Saturday, February 01, 2003
The loss of Space Shuttle Columbia is horrible news. I saw it go up just sixteen days ago and posted pictures of the launch (here) as seen here from sixty or so miles north of Cape Canaveral. I knew it was coming home today, but I wasn't as keyed into the return time as I had been to the launch. The Shuttle approach goes over Orlando, and they hear the sonic booms of the braking manouver there, but, to my knowledge, there's nothing to observe directly here in Daytona Beach.
My sympathies go to the crew members' families and friends, and to those who are affiliated with the shuttle program. My hope is that we (take your pick: as species or as nationality) continue to go into space. This tragedy is an opportunity for all of us to renew our committments to such exploration.

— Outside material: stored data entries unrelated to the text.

# Phonons of RbSnH3 in DFT: Rb9Ca5Sn4H27

Calculated with VASP (r²SCAN+rVV10) and phonopy.

## The displacements

| Run | Atom | Displacement (Å) | Energy above the undisplaced cell (meV) | Restoring force over displacement (eV/Å²) | Electronic steps |
| --- | --- | --- | --- | --- | --- |
| 1 | H 1 | −0.0103 −0.0172 0.0001 | 0.73 | 4.166 | 17 |
| 2 | H 1 | 0.0150 0.0000 −0.0133 | 0.64 | 1.182 | 17 |
| 3 | H 1 | 0.0153 0.0000 0.0129 | 5.66 | 27.465 | 16 |
| 4 | H 7 | −0.0103 −0.0172 0.0001 | 0.85 | 3.284 | 17 |
| 5 | H 7 | 0.0150 0.0000 −0.0133 | 0.91 | 5.657 | 31 |
| 6 | H 7 | 0.0153 0.0000 0.0129 | 0.97 | 5.360 | 20 |
| 7 | H 13 | −0.0103 −0.0172 0.0001 | 1.05 | 4.288 | 19 |
| 8 | H 13 | 0.0150 0.0000 −0.0133 | −0.10 | 1.031 | 22 |
| 9 | H 13 | 0.0153 0.0000 0.0129 | 6.21 | 32.344 | 14 |
| 10 | Rb 37 | −0.0103 −0.0172 0.0001 | 0.45 | 2.002 | 23 |
| 11 | Rb 37 | 0.0150 0.0000 −0.0133 | 0.44 | 2.226 | 16 |
| 12 | Rb 37 | 0.0153 0.0000 0.0129 | 0.24 | 1.139 | 23 |
| 13 | Sn 49 | −0.0103 −0.0172 0.0001 | 1.23 | 6.415 | 22 |
| 14 | Sn 49 | 0.0150 0.0000 −0.0133 | 1.84 | 8.640 | 20 |
| 15 | Sn 49 | 0.0153 0.0000 0.0129 | 1.32 | 7.304 | 21 |
| 16 | H 1 | 0.0103 0.0172 −0.0001 | 1.10 | 4.711 | 5 |
| 17 | H 1 | −0.0150 0.0000 0.0133 | −0.15 | 1.150 | 5 |
| 18 | H 1 | −0.0153 0.0000 −0.0129 | 6.16 | 31.535 | 18 |
| 19 | H 7 | 0.0103 0.0172 −0.0001 | 0.60 | 3.269 | 23 |
| 20 | H 7 | −0.0150 0.0000 0.0133 | 1.23 | 5.384 | 16 |
| 21 | H 7 | −0.0153 0.0000 −0.0129 | 1.16 | 5.178 | 17 |
| 22 | H 13 | 0.0103 0.0172 −0.0001 | 0.64 | 3.739 | 23 |
| 23 | H 13 | −0.0150 0.0000 0.0133 | 0.57 | 1.010 | 30 |
| 24 | H 13 | −0.0153 0.0000 −0.0129 | 5.98 | 28.382 | 20 |
| 25 | Rb 37 | 0.0103 0.0172 −0.0001 | 0.42 | 2.022 | 17 |
| 26 | Rb 37 | −0.0150 0.0000 0.0133 | 0.53 | 2.298 | 31 |
| 27 | Rb 37 | −0.0153 0.0000 −0.0129 | 0.26 | 1.102 | 18 |
| 28 | Sn 49 | 0.0103 0.0172 −0.0001 | 1.52 | 6.619 | 21 |
| 29 | Sn 49 | −0.0150 0.0000 0.0133 | 1.73 | 8.839 | 20 |
| 30 | Sn 49 | −0.0153 0.0000 −0.0129 | 1.69 | 7.517 | 14 |

## The run that the report quotes

```
DAV:   8    -0.614657778014E+03    0.31154E-05   -0.12763E-03  6776   0.142E-01    0.720E-01
DAV:   9    -0.614657696015E+03    0.81999E-04   -0.27185E-04  6008   0.135E-01    0.555E-01
DAV:  10    -0.614657768083E+03   -0.72068E-04   -0.16079E-04  6448   0.166E-01    0.430E-01
DAV:  11    -0.614657679178E+03    0.88905E-04   -0.10521E-04  6008   0.615E-02    0.143E-01
DAV:  12    -0.614657706960E+03   -0.27782E-04   -0.15593E-05  3824   0.104E-01    0.157E-01
DAV:  13    -0.614657703287E+03    0.36735E-05   -0.37948E-06  3224   0.576E-02    0.110E-01
DAV:  14    -0.614657704399E+03   -0.11127E-05   -0.20846E-06  2328   0.241E-02
   1 F= -.61465770E+03 E0= -.61465770E+03  d E =-.179024E-15
```

```
  FREE ENERGIE OF THE ION-ELECTRON SYSTEM (eV)
  ---------------------------------------------------
  free  energy   TOTEN  =      -614.65770440 eV

  energy  without entropy=     -614.65770440  energy(sigma->0) =     -614.65770440
 POSITION                                       TOTAL-FORCE (eV/Angst)
 -----------------------------------------------------------------------------------
      6.63669     -1.18042      3.98899         0.410791     -0.000384      0.490728
      6.63669     -5.90211      3.98899        -0.013611     -0.000478      0.014666
      9.33286     -1.18042     -3.35786        -0.013980     -0.000420      0.014341
      9.33286     -5.90211     -3.35786        -0.013645     -0.000515      0.014727
      3.69579     -1.18042     -3.32210        -0.013816     -0.000396      0.014450
      3.69579     -5.90211     -3.32210        -0.013943     -0.000245      0.014378
     15.03692     -1.18042     -0.94186         0.006808      0.000959     -0.002502
     -1.87430     -5.90211     -0.83458         0.006796      0.001060     -0.000438
      9.39985     -1.18042     -0.90610         0.007307      0.000936     -0.000596
      9.39985     -5.90211     -0.90610         0.006833      0.000867     -0.000468
      3.76277     -1.18042     -0.87034         0.007174      0.000942     -0.000346
      3.76277     -5.90211     -0.87034         0.007193      0.000892     -0.000386
      6.14611     -1.18042      3.43426        -0.419885     -0.000139     -0.492773
      6.13085     -5.90211      3.42132         0.016181      0.000030     -0.007412
      8.82703     -1.18042     -3.92553         0.016432     -0.000091     -0.007220
      8.82703     -5.90211     -3.92553         0.016167     -0.000093     -0.007488
     11.76793     -1.18042      3.38556         0.016325     -0.000111     -0.007257
      3.18996     -5.90211     -3.88977         0.016467     -0.000247     -0.007202
      8.08419     -3.54126      3.81825        -0.015257      0.000156      0.008295
     -0.49378     -8.26295     -3.45708        -0.016289      0.000143      0.007267
      2.44712     -3.54126      3.85401        -0.016154      0.000062      0.007504
      2.44712     -8.26295      3.85401        -0.015187      0.000085      0.008350
      5.14329     -3.54126     -3.49284        -0.016373      0.000119      0.007151
      5.14329     -8.26295     -3.49284        -0.016195      0.000069      0.007461
      7.51138     -3.54126      0.79882        -0.006646     -0.000996      0.000048
      7.51138     -8.26295      0.79882        -0.007111     -0.000994      0.000267
      1.87430     -3.54126      0.83458        -0.006954     -0.001080      0.000467
      1.87430     -8.26295      0.83458        -0.006581     -0.000868      0.000068
     13.14845     -3.54126      0.76306        -0.007089     -0.000884      0.000287
     -3.76277     -8.26295      0.87034        -0.006981     -0.000821      0.000465
      7.57836     -3.54126      3.25058         0.013254      0.000586     -0.014859
      7.57836     -8.26295      3.25058         0.013845      0.000349     -0.014490
      1.94128     -3.54126      3.28634         0.013593      0.000407     -0.014744
      1.94128     -8.26295      3.28634         0.013199      0.000225     -0.014993
      4.63746     -3.54126     -4.06051         0.013882      0.000421     -0.014420
      4.63746     -8.26295     -4.06051         0.013572      0.000504     -0.014643
      5.57641     -3.54126      5.31535         0.001805     -0.002344     -0.000084
      5.57641     -8.26295      5.31535         0.001962     -0.000835     -0.001274
      8.27259     -3.54126     -2.03149         0.002060     -0.000760     -0.001653
      8.27259     -8.26295     -2.03149         0.001905      0.001218     -0.000097
      2.63551     -3.54126     -1.99573         0.001917     -0.000465     -0.001412
      2.63551     -8.26295     -1.99573         0.001971     -0.000454     -0.001708
      8.63863     -1.18042      1.92422        -0.000356      0.000605      0.000414
      8.63863     -5.90211      1.92422        -0.001831      0.000414      0.001558
      3.00156     -1.18042      1.95998        -0.002573      0.000549      0.001103
      3.00156     -5.90211      1.95998        -0.002431      0.000845      0.001325
      5.69774     -1.18042     -5.38687        -0.001660      0.000660      0.001509
      5.69774     -5.90211     -5.38687        -0.002227      0.000623      0.001594
      8.51453     -1.18042      6.34670         0.010506     -0.007959      0.014092
     -0.06344     -5.90211     -0.92863         0.003165     -0.007118      0.008700
     11.21071     -1.18042     -1.00015         0.003316     -0.007581      0.009501
     11.21071     -5.90211     -1.00015         0.003303     -0.008353      0.009003
      5.57363     -1.18042     -0.96439         0.004451     -0.008029      0.006327
      5.57363     -5.90211     -0.96439         0.003658     -0.008370      0.008152
      5.70051     -3.54126      0.89287        -0.003770      0.008036     -0.005735
      5.70051     -8.26295      0.89287        -0.003109      0.008059     -0.009110
      0.06344     -3.54126      0.92863        -0.002992      0.008528     -0.007740
      0.06344     -8.26295      0.92863        -0.003127      0.007766     -0.006883
     11.33759     -3.54126      0.85711        -0.003130      0.007600     -0.009339
      2.75962     -8.26295     -6.41822        -0.002938      0.007316     -0.006925
 -----------------------------------------------------------------------------------
    total drift:                                0.000264     -0.000117      0.000439
```

## Frequencies at the wave vectors that the supercell holds, in THz

These are from before the later check of the soft modes' tests.

(−0.167, 0.333, 0.333): 0.82 1.17 1.53 1.60 1.83 1.95 2.05 2.41 2.52 2.61 3.95 4.05 7.02 7.70 8.06 8.51 10.74 11.27 15.47 16.37 17.79 18.59 18.77 20.04 20.37 20.46 46.03 46.38 121.20 121.52

(0.333, 0.333, 0.333): 1.12 1.30 1.40 1.57 1.95 2.01 2.22 2.33 2.60 2.67 3.81 4.02 7.31 7.81 8.03 8.47 11.20 11.27 15.54 15.95 17.98 18.57 19.13 19.85 20.39 20.46 45.89 46.15 121.20 121.35

(0.500, 0.000, 0.000): 1.36 1.36 1.82 1.85 1.87 1.91 2.36 2.37 2.58 2.59 3.82 3.85 7.60 7.61 8.38 8.39 11.17 11.22 15.66 15.69 18.38 18.39 19.62 19.70 20.42 20.43 45.00 45.01 121.23 121.24

Further known sources of error: the form of the fit or interpolation.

The risks associated with space flight will never go away, but the activity is worthwhile and noble, even, in some ways, essential. Let's honor the memory of the Columbia crew -- and of all who have died in making space exploration a reality -- by remaining determined to explore beyond the planet.
Somewhere on a shelf at home, there's an old VHS tape of the initial Columbia mission with John Young and Robert Crippen. That was back when HBO was about the only cable network, and it carried the NASA feed of Columbia's launch and successful return. It was a worriesome flight, both because of the risks of the launch -- the solid rocket boosters whose O-rings failed in the Challenger flight -- and those of the return -- no one had ever piloted an unpowered flying brick home from space previously.
Now the possible negative outcome of the second of those concerns has apparently made itself manifest. As we wait, possibly months, to find out what happened, let's remember and respect the accomplishments of all the people who have left this planet and seen it from above.